Chicken Mango Chutney Wrap with Mango Salsa
Preparation
10 min
Total
50 min
4
Servings
This delicious and hearty Chicken Mango Chutney Wrap with Mango Salsa works well for lunch or dinner. Flavourful chicken and chutney filling is rolled up in a Dempster’s® Original Large Tortilla to ensure a convenient and tasty meal. Homemade mango salsa on the side adds a bit of heat and freshness. Serves four.
INGREDIENTS
- 4 Dempster's® Original Large Tortillas
- 1 lb (500 g) boneless skinless chicken breast
- 2 tbsp (30 mL) olive oil
- 1/4 tsp (1 mL) each salt and pepper
- 1/2 cup (125 mL) mango chutney
- 1/4 cup (60 mL) diced red onion
- 1/4 cup (60 mL) finely chopped fresh cilantro
- 1 tbsp (15 mL) curry powder
- 2 cups (500 mL) shredded Monterey Jack Cheese
- Mango Salsa:
- 1 mango, peeled and diced
- 1 small jalapeño pepper, seeded and diced
- 1/4 cup (60 mL) red onion
- 2 tbsp (30 mL) finely chopped fresh cilantro
- 2 tbsp (30 mL) lime juice
- 1/2 tsp (2 mL) salt
DIRECTIONS
- Preheat oven to 425°F (220°C).
- Toss together chicken, oil, salt and pepper.
- Transfer to parchment paper-lined baking sheet.
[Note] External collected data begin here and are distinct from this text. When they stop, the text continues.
Relaxed surfaces of Ge7P6Zn3 (P-4m2)

Miller indices refer to the conventional cell with roughly a = 3.9 Å, c = 21.8 Å. A slab's termination, or an adsorbate's site, needn't be the most stable one. Unless it was free, the lattice is the bulk crystal's, which may come from another functional.

A (106) slab (56 Ge, 48 P and 24 Zn atoms), relaxed in r2SCAN with the first 48 atoms held:
128
Lattice="7.7373 0 0 0 32.0104 0 0 0 24.4785" pbc="T T F"
Ge 0 12.373 10.407
Ge 3.869 12.373 10.407
Zn 0 28.379 10.407
Zn 3.869 28.379 10.407
Ge 0 9.971 10.686
Ge 3.869 9.971 10.686
P 0 26.061 10.776
P 3.869 26.061 10.776
Ge 1.934 31.643 11.035
Ge 5.803 31.643 11.035
Ge 1.934 15.775 11.18
Ge 5.803 15.775 11.18
P 1.934 29.294 11.37
P 5.803 29.294 11.37
Ge 1.934 13.373 11.46
Ge 5.803 13.373 11.46
Zn 0 2.895 11.662
Zn 3.869 2.895 11.662
Zn 0 19.046 11.816
Zn 3.869 19.046 11.816
P 0 0.579 12.032
P 3.869 0.579 12.032
P 0 16.725 12.181
P 3.869 16.725 12.181
Ge 1.934 6.167 12.298
Ge 5.803 6.167 12.298
Ge 1.934 22.309 12.443
Ge 5.803 22.309 12.443
P 1.934 3.814 12.629
P 5.803 3.814 12.629
P 1.934 19.96 12.777
P 5.803 19.96 12.777
Ge 0 9.568 13.071
Ge 3.869 9.568 13.071
Zn 0 25.573 13.071
Zn 3.869 25.573 13.071
Ge 0 7.166 13.35
Ge 3.869 7.166 13.35
P 0 23.256 13.439
P 3.869 23.256 13.439
Ge 1.934 28.837 13.699
Ge 5.803 28.837 13.699
Ge 1.934 12.97 13.844
Ge 5.803 12.97 13.844
P 1.934 26.488 14.034
P 5.803 26.488 14.034
Ge 1.934 10.568 14.123
Ge 5.803 10.568 14.123
Ge 1.811 11.614 6.618
Ge 5.918 27.649 6.701
Ge 0.084 15.408 7.217
P 1.131 9.364 7.374
P 6.674 25.376 7.442
P 6.6 9.525 7.462
P 1.175 25.477 7.506
Ge 6.052 11.762 7.671
Ge 1.746 27.716 7.76
Ge 3.749 12.577 7.928
Ge 0.286 13.066 7.943
Ge 3.835 15.05 8.019
Ge 1.981 18.67 7.988
P 3.864 28.564 7.974
P 7.576 28.874 7.977
Ge 1.941 2.436 8.083
Ge 5.766 2.426 8.092
Zn 3.831 30.877 8.204
Zn 7.73 31.139 8.22
P 1.967 0.099 8.73
P 5.732 0.08 8.724
Ge 5.935 16.047 8.656
Ge 1.871 16.266 8.688
Ge 5.775 18.492 8.753
P 7.725 3.211 9.298
P 3.854 3.256 9.31
Zn 0.01 5.479 9.404
Zn 3.848 5.522 9.415
P 0.044 19.405 9.371
P 3.82 19.467 9.408
Zn 7.71 21.68 9.542
Ge 1.88 8.998 9.598
Zn 3.908 21.739 9.554
Ge 5.85 8.948 9.659
Ge 5.893 25.145 9.724
Ge 1.874 25.082 9.81
P 5.808 6.608 9.947
P 1.918 6.65 9.958
P 1.928 22.761 10.077
P 5.822 22.827 10.103
Zn 0 0.306 14.4
Zn 3.866 0.311 14.399
Zn 3.917 16.464 14.553
Zn 7.692 16.46 14.557
P 3.869 29.892 14.659
P 7.736 29.891 14.66
P 3.869 14.025 14.812
P 7.736 14.024 14.808
Ge 1.931 3.198 14.944
Ge 5.805 3.206 14.94
Ge 1.931 19.533 15.143
Ge 5.803 19.524 15.138
P 1.935 17.248 15.359
P 1.932 1.032 15.489
P 5.803 1.038 15.479
Ge 0.002 4.532 15.548
Ge 3.866 4.525 15.544
P 5.805 17.262 15.55
Ge 3.868 6.894 15.843
Ge 7.734 6.899 15.849
Zn 0.078 22.617 15.757
Zn 3.788 22.614 15.758
P 0.004 20.337 16.244
P 3.861 20.332 16.244
P 5.801 23.608 16.332
Ge 5.797 25.881 16.35
Ge 1.941 25.823 16.357
Zn 3.872 28.495 16.416
Zn 7.732 28.496 16.416
Ge 1.945 9.922 16.571
Ge 5.787 9.917 16.567
Zn 3.867 12.63 16.569
Zn 7.732 12.629 16.563
P 1.934 23.594 16.744
Ge 1.936 7.53 17.24
Ge 5.798 7.527 17.248
P 0.001 26.632 17.59
P 3.869 26.636 17.601
P 7.733 10.779 17.749
P 3.867 10.789 17.773

A (104) slab (28 Ge, 24 P and 12 Zn atoms), relaxed in r2SCAN with the first 32 atoms held:
64
Lattice="3.8686 0 0 0 26.9321 0 0 0 24.4013" pbc="T T F"
Ge 1.934 12.331 10.136
Zn 0 2.352 10.221
Ge 1.934 5.676 10.191
Zn 0 8.998 10.16
Ge 0 15.818 10.221
Ge 1.934 19.305 10.306
Zn 0 22.638 10.282
Ge 1.934 25.96 10.251
P 1.934 10.09 10.927
P 0 0.153 11.041
P 1.934 3.439 10.984
P 0 6.801 10.981
Ge 0 13.519 10.97
P 1.934 23.723 11.044
Ge 1.934 17.006 11.055
P 0 20.435 11.099
Zn 0 6.775 13.326
Ge 1.934 10.108 13.303
Zn 0 0.129 13.387
Ge 1.934 3.453 13.357
Ge 0 13.595 13.387
Zn 0 20.415 13.448
Ge 1.934 23.737 13.417
Ge 1.934 17.082 13.472
P 0 4.579 14.148
P 1.934 7.867 14.093
Ge 0 11.296 14.136
P 1.934 1.216 14.151
Ge 1.934 14.783 14.221
P 1.934 21.5 14.21
P 0 24.862 14.207
P 0 18.212 14.265
Ge 1.934 14.393 6.62
Ge 1.934 21.581 6.732
Ge 1.934 7.8 6.79
Ge 1.934 1.143 6.878
Zn 0 11.083 7.506
Ge 0 17.872 7.509
Zn 0 4.443 7.57
Zn 0 24.713 7.645
Ge 0 15.479 7.731
P 0 2.18 7.836
P 1.934 5.654 7.849
P 0 8.831 7.783
P 1.934 12.325 7.793
Ge 1.934 19.273 7.796
P 0 22.444 7.889
P 1.934 25.925 7.906
Ge 1.934 7.806 16.429
Ge 1.934 1.214 16.508
Zn 0 4.32 16.563
Ge 0 11.047 16.647
Ge 1.934 21.506 16.571
Zn 0 24.635 16.634
Ge 1.934 14.908 16.725
Zn 0 18.07 16.688
P 1.934 5.585 16.902
P 1.934 25.856 16.877
Ge 1.934 12.468 16.965
P 1.934 19.235 17.012
P 0 2.176 17.494
P 0 22.482 17.543
P 0 15.898 17.647
Ge 0 8.791 17.788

Bake for 20 to 25 minutes or until cooked through and juices run clear.
- Let stand for 10 minutes; dice chicken.
- Toss together diced chicken, chutney, red onion, cilantro and curry powder.
- Spoon filling down along centre of each tortilla, leaving small border at each end.
- Sprinkle with cheese.
- Fold up bottom of tortilla over filling, then fold in sides and roll up tightly.
- Place seam side down on parchment paper.
- Bake for 10 to 12 minutes, turning halfway through, or until tortillas are golden and filling is heated through.
- Mango Salsa: Meanwhile, stir together mango, jalapeño, red onion, cilantro, lime juice and salt.
- Serve with wraps.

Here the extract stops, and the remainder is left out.